Over the last year, it has become increasingly evident that the news and the news cycle play an important role in affecting the financial markets. Let’s begin by exploring how the news is broken down into different categories. We will then explore these broad categories to better understand the types of news and how that interpretation can stick or change through time.
News and economic data helps shape the way we perceive the markets and the value in the markets. The first factor we need to accept is that perception, not reality, is what moves the markets. As perception changes, the markets adapt and change in value, but we must remember that news overpowers technicals. Technicals govern the everyday movement of the markets until a news event occurs that radically changes perception; the technicals then need to readjust.
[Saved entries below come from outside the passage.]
Cs2AgHCl6 [P42/mnm]; r2SCAN+rVV10 shifted to the HSE06 gap; calculated absorption edge offset above E_g 0.23 eV; direct absorption onset at α = 10 μm⁻¹ 2.30 eV; direct optical absorption coefficient α at λ = 589 nm 0.30 per μm; ideal solar conversion efficiency of a 0.5 micron thick PV cell without phonon-assisted absorption 17.7 %
bismuth sulfochloride [Pnma]; r2SCAN shifted to the HSE06 gap + spin-orbit coupling; calculated absorption edge offset above E_g 0.27 eV; direct absorption onset at α = 10 μm⁻¹ 2.65 eV; direct optical absorption coefficient α at λ = 589 nm 0.61 per μm; ideal solar conversion efficiency of a 0.5 micron thick PV cell without phonon-assisted absorption 18.0 %
Rb3Cr2NpSe6 [C2/m]; r2SCAN+rVV10 shifted to the HSE06 gap; calculated absorption edge offset above E_g 0.10 eV; direct absorption onset at α = 10 μm⁻¹ 1.48 eV; direct optical absorption coefficient α at λ = 589 nm 19 per μm; ideal solar conversion efficiency of a 0.5 micron thick PV cell without phonon-assisted absorption 30.0 %
Cs2TiI4F2 [C2/m]; r2SCAN+rVV10 shifted to the HSE06 gap; calculated absorption edge offset above E_g 0.32 eV; direct absorption onset at α = 10 μm⁻¹ 2.26 eV; direct optical absorption coefficient α at λ = 589 nm 1.5 per μm; ideal solar conversion efficiency of a 0.5 micron thick PV cell without phonon-assisted absorption 18.4 %
Sm3IrO7 [Pm]; r2SCAN shifted to the HSE06 gap (remark: 4f levels left out); calculated absorption edge offset above E_g 0.04 eV; direct absorption onset at α = 10 μm⁻¹ 2.41 eV; direct optical absorption coefficient α at λ = 589 nm 6.5 per μm; ideal solar conversion efficiency of a 0.5 micron thick PV cell without phonon-assisted absorption 29.4 %
CsCuRhCl6 [C2]; r2SCAN+rVV10 shifted to the HSE06 gap; calculated absorption edge offset above E_g 0.06 eV; direct absorption onset at α = 10 μm⁻¹ 2.89 eV; direct optical absorption coefficient α at λ = 589 nm 0.00 per μm; ideal solar conversion efficiency of a 0.5 micron thick PV cell without phonon-assisted absorption 10.5 %
CdScNpO6 [P-31c]; r2SCAN shifted to the HSE06 gap + spin-orbit coupling; calculated absorption edge offset above E_g 0.08 eV; direct absorption onset at α = 10 μm⁻¹ 3.86 eV; direct optical absorption coefficient α at λ = 589 nm 0.00 per μm; ideal solar conversion efficiency of a 0.5 micron thick PV cell without phonon-assisted absorption 7.9 %
KSe3 [C2]; r2SCAN+rVV10 shifted to the HSE06 gap; calculated absorption edge offset above E_g 0.05 eV; direct absorption onset at α = 10 μm⁻¹ 1.84 eV; direct optical absorption coefficient α at λ = 589 nm 20 per μm; ideal solar conversion efficiency of a 0.5 micron thick PV cell without phonon-assisted absorption 30.2 %
CsLiNbCl6 [P-31c]; r2SCAN+rVV10 shifted to the HSE06 gap; calculated absorption edge offset above E_g 0.01 eV; direct absorption onset at α = 10 μm⁻¹ 4.42 eV; direct optical absorption coefficient α at λ = 589 nm 0.00 per μm; ideal solar conversion efficiency of a 0.5 micron thick PV cell without phonon-assisted absorption 8.6 %
K2PdBr2Cl2 [Pmm2]; r2SCAN+rVV10 shifted to the HSE06 gap; calculated absorption edge offset above E_g 0.94 eV; direct absorption onset at α = 10 μm⁻¹ 4.04 eV; direct optical absorption coefficient α at λ = 589 nm 0.00 per μm; ideal solar conversion efficiency of a 0.5 micron thick PV cell without phonon-assisted absorption 1.5 %
K2Ca2OsO6 [C2/m]; r2SCAN shifted to the HSE06 gap; calculated absorption edge offset above E_g 0.03 eV; direct absorption onset at α = 10 μm⁻¹ 1.57 eV; direct optical absorption coefficient α at λ = 589 nm 0.019 per μm; ideal solar conversion efficiency of a 0.5 micron thick PV cell without phonon-assisted absorption 14.9 %
ZnInGaTeS3 [P1]; r2SCAN+rVV10 shifted to the HSE06 gap; calculated absorption edge offset above E_g 0.18 eV; direct absorption onset at α = 10 μm⁻¹ 3.32 eV; direct optical absorption coefficient α at λ = 589 nm 0.00 per μm; ideal solar conversion efficiency of a 0.5 micron thick PV cell without phonon-assisted absorption 10.7 %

The categories that we break the news into are as follows:
- Global News Events: Affects the entire market, the entire sector, and the entire industry.Note: Fake news can also have global and local ramifications on markets and stocks. The long term effects of fake news can be damaging to people’s overall confidence in the financial news and financial markets.
- Localized News Events: Affects only the individual stock or the stocks mentioned in the news event.
Note: We’ve seen drastic effects of social memes like those from Wall Street Bets and others on individual stocks such as $GME and $AMC.
Another breakdown in categories:
- Planned or recurring new events
As traders, we prefer to know and list out all of the planned recurring news events such as earnings dates, Fed interest rate decisions, weekly updates on things like oil and gas inventories, non-farm payroll, etc. These events or variables can be and should be prepared for. - Reactionary or spontaneous events
Other news events that cannot be planned for are spontaneous. The markets react to them therefore we call them reactionary. Examples may be a cyber attack or an adverse report relating to drug test results. Since these are events for which we cannot prepare, we can only plan our reaction to these news events after they occur.
As professional traders, we need to break down and list all news events that we can plan for and know exactly which ones are global versus local. We can then plan to deal with all reactionary type news events that may spontaneously happen during the course of our trading day.
Do not waste time trying to analyze the specific news; instead have a planned approach to the type of news and see if it fits into your trading plan. In fact, this is just what the trading algorithms do. They search the headlines for spontaneous or reactionary news events and immediately react to keywords that exist in a headline. Very often that initial reaction might reverse as the actual data gets reviewed by human analysts and could potentially be digested differently than initially thought when released based on only keywords.
“Buy the rumor, sell the news” as is often stated on Wall Street. News will have an impact and, ensuring you have a plan in place, will further aid in your ability to successfully understand and trade the markets.